_What the exercise asks:_
Print each line from the start of the records below up through the line where "TaFe4P2 (P42/mnm), relaxed" is found, exactly as given.

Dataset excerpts
────
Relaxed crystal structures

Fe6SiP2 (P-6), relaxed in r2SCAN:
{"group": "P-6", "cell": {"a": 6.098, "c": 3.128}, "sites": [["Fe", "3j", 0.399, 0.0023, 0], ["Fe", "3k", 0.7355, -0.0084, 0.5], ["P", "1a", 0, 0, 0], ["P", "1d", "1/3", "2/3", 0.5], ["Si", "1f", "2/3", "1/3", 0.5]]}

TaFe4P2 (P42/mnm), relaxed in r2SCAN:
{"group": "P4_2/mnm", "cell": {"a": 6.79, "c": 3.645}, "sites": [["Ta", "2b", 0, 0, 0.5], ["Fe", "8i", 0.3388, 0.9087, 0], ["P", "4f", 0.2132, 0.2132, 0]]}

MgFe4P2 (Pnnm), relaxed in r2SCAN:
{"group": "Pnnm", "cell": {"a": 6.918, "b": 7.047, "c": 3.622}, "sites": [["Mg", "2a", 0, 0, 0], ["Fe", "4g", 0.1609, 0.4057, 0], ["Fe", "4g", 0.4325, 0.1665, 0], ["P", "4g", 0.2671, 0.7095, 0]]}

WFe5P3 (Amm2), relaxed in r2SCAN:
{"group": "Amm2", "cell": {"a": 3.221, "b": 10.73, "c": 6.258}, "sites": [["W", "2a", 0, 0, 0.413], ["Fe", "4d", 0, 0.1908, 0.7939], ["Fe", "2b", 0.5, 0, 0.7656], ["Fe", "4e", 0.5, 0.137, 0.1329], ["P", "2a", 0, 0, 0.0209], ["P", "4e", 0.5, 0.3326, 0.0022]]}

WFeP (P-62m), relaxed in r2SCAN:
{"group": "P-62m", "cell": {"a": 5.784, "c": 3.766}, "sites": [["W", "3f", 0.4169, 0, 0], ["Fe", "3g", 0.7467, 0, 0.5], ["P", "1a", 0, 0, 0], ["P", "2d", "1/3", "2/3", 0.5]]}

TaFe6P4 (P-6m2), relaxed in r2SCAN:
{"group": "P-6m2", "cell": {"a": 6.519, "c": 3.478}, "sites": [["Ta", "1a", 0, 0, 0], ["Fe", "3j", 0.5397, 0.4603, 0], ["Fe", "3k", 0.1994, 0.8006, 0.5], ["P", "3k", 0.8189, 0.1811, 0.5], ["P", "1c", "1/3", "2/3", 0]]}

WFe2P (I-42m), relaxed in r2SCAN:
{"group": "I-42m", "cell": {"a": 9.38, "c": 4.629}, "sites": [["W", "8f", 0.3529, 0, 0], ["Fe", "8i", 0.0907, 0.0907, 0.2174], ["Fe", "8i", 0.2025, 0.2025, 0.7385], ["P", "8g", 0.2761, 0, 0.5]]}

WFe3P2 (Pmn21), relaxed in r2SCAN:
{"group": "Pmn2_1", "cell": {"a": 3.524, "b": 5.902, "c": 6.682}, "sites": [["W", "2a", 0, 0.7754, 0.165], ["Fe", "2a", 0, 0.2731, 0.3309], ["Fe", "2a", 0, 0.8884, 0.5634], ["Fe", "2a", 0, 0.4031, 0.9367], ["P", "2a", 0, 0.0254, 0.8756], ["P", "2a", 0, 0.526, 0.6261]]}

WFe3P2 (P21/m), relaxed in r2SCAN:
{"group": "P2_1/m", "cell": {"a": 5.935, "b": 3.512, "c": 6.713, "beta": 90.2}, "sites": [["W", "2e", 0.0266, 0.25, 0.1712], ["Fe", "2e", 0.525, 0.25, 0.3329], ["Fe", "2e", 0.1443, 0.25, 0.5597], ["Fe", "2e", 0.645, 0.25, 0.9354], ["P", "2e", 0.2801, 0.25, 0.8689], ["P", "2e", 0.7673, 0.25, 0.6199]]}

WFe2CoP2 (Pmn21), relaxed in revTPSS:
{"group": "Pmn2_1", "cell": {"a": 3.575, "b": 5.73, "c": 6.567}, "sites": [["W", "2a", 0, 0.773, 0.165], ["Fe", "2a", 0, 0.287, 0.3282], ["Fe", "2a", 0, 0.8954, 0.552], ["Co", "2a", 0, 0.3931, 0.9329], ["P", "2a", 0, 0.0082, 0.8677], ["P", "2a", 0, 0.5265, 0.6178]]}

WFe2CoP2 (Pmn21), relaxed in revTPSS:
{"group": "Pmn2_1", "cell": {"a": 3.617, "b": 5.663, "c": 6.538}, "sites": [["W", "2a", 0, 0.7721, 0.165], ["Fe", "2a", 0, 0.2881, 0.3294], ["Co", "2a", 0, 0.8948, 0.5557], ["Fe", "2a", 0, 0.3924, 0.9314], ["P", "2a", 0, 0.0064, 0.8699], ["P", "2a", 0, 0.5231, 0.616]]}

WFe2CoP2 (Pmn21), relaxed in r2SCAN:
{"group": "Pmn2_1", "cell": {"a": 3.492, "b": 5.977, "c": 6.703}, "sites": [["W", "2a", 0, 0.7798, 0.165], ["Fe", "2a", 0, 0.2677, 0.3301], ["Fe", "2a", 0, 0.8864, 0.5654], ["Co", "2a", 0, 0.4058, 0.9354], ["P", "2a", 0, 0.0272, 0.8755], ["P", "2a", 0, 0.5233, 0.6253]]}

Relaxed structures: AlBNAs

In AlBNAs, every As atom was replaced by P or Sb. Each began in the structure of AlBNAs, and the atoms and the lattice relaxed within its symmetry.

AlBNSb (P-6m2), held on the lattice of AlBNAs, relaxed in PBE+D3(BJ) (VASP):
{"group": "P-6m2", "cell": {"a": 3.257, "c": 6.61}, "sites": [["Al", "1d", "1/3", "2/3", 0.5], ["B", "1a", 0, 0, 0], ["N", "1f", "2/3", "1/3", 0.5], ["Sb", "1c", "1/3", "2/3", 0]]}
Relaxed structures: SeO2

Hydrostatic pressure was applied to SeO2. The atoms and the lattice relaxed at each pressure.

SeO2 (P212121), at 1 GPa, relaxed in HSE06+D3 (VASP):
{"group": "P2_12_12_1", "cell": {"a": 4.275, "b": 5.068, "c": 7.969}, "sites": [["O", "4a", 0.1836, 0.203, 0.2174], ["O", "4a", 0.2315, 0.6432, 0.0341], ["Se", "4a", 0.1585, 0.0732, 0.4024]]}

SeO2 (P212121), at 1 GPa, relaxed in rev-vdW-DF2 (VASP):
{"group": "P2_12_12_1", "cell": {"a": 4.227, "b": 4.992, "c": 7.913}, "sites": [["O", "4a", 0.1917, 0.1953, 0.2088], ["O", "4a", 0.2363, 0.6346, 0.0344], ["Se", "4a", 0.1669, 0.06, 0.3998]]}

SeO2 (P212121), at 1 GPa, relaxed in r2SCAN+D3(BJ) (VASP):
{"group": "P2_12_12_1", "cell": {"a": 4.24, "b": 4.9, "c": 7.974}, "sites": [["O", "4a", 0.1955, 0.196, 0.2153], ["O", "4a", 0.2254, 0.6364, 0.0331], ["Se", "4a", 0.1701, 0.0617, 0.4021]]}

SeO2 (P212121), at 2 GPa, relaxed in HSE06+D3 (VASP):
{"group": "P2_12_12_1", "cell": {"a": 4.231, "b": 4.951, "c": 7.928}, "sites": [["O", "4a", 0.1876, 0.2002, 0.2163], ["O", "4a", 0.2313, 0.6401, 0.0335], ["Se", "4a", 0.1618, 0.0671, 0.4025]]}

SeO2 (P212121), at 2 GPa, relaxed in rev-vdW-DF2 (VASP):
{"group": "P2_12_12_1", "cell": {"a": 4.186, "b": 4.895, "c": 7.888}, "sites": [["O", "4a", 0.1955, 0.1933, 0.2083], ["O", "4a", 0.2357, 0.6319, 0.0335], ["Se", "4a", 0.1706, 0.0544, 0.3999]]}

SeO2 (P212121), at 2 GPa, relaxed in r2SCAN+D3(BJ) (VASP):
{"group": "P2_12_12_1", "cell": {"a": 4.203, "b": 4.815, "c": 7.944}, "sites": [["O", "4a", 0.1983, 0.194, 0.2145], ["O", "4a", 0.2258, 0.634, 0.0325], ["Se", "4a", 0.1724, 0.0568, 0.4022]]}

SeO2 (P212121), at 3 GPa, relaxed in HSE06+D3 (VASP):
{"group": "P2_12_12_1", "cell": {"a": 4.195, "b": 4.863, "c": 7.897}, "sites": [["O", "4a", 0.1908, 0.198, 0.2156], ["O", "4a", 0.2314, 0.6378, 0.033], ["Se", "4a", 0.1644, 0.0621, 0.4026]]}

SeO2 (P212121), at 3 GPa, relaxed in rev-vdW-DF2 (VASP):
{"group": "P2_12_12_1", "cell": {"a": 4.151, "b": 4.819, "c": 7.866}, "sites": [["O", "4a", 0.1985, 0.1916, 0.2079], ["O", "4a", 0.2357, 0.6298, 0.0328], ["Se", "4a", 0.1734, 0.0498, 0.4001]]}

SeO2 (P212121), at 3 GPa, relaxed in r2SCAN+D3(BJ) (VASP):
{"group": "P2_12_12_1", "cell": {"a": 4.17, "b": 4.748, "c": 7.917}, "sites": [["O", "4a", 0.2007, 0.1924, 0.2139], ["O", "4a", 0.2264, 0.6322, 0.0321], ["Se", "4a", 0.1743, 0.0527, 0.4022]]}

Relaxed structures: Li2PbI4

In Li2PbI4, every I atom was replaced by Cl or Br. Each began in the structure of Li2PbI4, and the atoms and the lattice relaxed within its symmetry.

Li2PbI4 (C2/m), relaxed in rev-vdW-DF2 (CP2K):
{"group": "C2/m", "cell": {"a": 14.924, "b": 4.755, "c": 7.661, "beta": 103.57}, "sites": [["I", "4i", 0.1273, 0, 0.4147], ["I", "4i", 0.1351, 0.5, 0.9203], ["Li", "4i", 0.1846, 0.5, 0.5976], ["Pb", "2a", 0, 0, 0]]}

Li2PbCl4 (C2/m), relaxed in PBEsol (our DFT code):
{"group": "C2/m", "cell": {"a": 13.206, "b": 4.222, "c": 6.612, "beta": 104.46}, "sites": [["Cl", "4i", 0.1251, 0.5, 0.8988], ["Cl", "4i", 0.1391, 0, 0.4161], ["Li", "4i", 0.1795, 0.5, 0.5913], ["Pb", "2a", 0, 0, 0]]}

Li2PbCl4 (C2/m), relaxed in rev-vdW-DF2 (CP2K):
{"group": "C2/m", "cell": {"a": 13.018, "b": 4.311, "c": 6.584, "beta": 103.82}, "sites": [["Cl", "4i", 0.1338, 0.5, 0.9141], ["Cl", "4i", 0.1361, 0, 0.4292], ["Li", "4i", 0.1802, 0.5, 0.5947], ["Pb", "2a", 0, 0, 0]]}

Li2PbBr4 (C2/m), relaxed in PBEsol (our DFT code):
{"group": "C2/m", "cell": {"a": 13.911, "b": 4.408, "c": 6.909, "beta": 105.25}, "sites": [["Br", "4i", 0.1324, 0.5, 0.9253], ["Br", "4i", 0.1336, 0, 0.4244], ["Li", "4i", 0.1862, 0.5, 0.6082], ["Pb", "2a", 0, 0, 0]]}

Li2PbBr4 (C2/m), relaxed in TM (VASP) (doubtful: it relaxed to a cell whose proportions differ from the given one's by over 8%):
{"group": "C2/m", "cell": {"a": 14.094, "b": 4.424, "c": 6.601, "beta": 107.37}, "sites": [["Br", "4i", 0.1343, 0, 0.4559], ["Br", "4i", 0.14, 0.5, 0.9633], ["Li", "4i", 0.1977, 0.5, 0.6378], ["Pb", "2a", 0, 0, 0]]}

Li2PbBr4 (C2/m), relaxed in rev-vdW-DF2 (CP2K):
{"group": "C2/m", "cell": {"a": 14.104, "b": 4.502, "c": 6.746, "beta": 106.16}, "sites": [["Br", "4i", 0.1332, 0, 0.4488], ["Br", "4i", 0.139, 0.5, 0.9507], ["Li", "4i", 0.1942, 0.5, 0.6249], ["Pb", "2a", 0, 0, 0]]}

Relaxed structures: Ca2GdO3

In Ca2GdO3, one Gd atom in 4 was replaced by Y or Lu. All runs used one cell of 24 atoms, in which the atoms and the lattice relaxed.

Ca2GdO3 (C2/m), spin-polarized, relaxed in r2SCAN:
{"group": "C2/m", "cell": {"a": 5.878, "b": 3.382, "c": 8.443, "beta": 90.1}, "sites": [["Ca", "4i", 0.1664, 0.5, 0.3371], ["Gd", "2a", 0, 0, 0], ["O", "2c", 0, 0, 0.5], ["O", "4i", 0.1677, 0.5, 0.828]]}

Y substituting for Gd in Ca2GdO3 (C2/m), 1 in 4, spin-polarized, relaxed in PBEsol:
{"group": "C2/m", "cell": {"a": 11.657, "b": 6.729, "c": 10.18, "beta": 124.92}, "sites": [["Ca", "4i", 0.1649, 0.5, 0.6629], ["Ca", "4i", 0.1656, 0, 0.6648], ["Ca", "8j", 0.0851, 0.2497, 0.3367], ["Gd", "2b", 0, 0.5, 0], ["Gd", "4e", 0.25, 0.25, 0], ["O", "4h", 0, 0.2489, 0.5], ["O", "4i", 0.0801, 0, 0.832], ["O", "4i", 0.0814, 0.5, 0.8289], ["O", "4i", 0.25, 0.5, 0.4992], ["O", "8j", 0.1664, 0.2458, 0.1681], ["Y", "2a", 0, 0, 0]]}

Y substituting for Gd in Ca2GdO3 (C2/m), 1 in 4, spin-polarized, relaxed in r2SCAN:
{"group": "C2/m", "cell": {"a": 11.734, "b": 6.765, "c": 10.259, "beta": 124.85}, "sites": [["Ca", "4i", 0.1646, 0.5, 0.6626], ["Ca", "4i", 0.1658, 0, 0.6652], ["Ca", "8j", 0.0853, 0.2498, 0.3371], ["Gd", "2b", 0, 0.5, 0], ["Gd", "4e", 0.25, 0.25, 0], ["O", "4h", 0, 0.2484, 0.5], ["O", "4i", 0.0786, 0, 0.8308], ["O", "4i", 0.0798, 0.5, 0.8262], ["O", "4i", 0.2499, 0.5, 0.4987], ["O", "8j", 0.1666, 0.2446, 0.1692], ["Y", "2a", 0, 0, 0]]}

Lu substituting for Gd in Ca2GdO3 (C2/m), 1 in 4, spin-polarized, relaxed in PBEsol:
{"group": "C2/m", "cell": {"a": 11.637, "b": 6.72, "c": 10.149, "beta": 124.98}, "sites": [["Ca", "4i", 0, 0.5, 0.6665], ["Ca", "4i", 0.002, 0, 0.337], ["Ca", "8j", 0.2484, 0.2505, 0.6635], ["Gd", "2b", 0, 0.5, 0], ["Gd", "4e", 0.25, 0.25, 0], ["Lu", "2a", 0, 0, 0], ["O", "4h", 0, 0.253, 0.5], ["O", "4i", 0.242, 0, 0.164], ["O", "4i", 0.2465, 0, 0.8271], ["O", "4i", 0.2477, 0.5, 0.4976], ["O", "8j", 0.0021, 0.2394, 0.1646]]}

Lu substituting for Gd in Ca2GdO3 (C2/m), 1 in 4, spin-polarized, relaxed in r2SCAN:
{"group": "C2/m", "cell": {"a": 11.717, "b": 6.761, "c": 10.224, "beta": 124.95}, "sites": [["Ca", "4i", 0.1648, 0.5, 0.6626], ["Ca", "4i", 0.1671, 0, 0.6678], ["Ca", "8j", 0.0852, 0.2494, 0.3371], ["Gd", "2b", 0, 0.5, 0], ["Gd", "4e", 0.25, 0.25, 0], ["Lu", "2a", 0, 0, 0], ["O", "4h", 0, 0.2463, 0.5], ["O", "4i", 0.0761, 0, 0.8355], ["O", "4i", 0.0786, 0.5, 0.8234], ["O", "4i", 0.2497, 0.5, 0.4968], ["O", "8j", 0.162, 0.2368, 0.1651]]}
────
_Response area:_
Relaxed crystal structures

Fe6SiP2 (P-6), relaxed in r2SCAN:
{"group": "P-6", "cell": {"a": 6.098, "c": 3.128}, "sites": [["Fe", "3j", 0.399, 0.0023, 0], ["Fe", "3k", 0.7355, -0.0084, 0.5], ["P", "1a", 0, 0, 0], ["P", "1d", "1/3", "2/3", 0.5], ["Si", "1f", "2/3", "1/3", 0.5]]}

TaFe4P2 (P42/mnm), relaxed in r2SCAN:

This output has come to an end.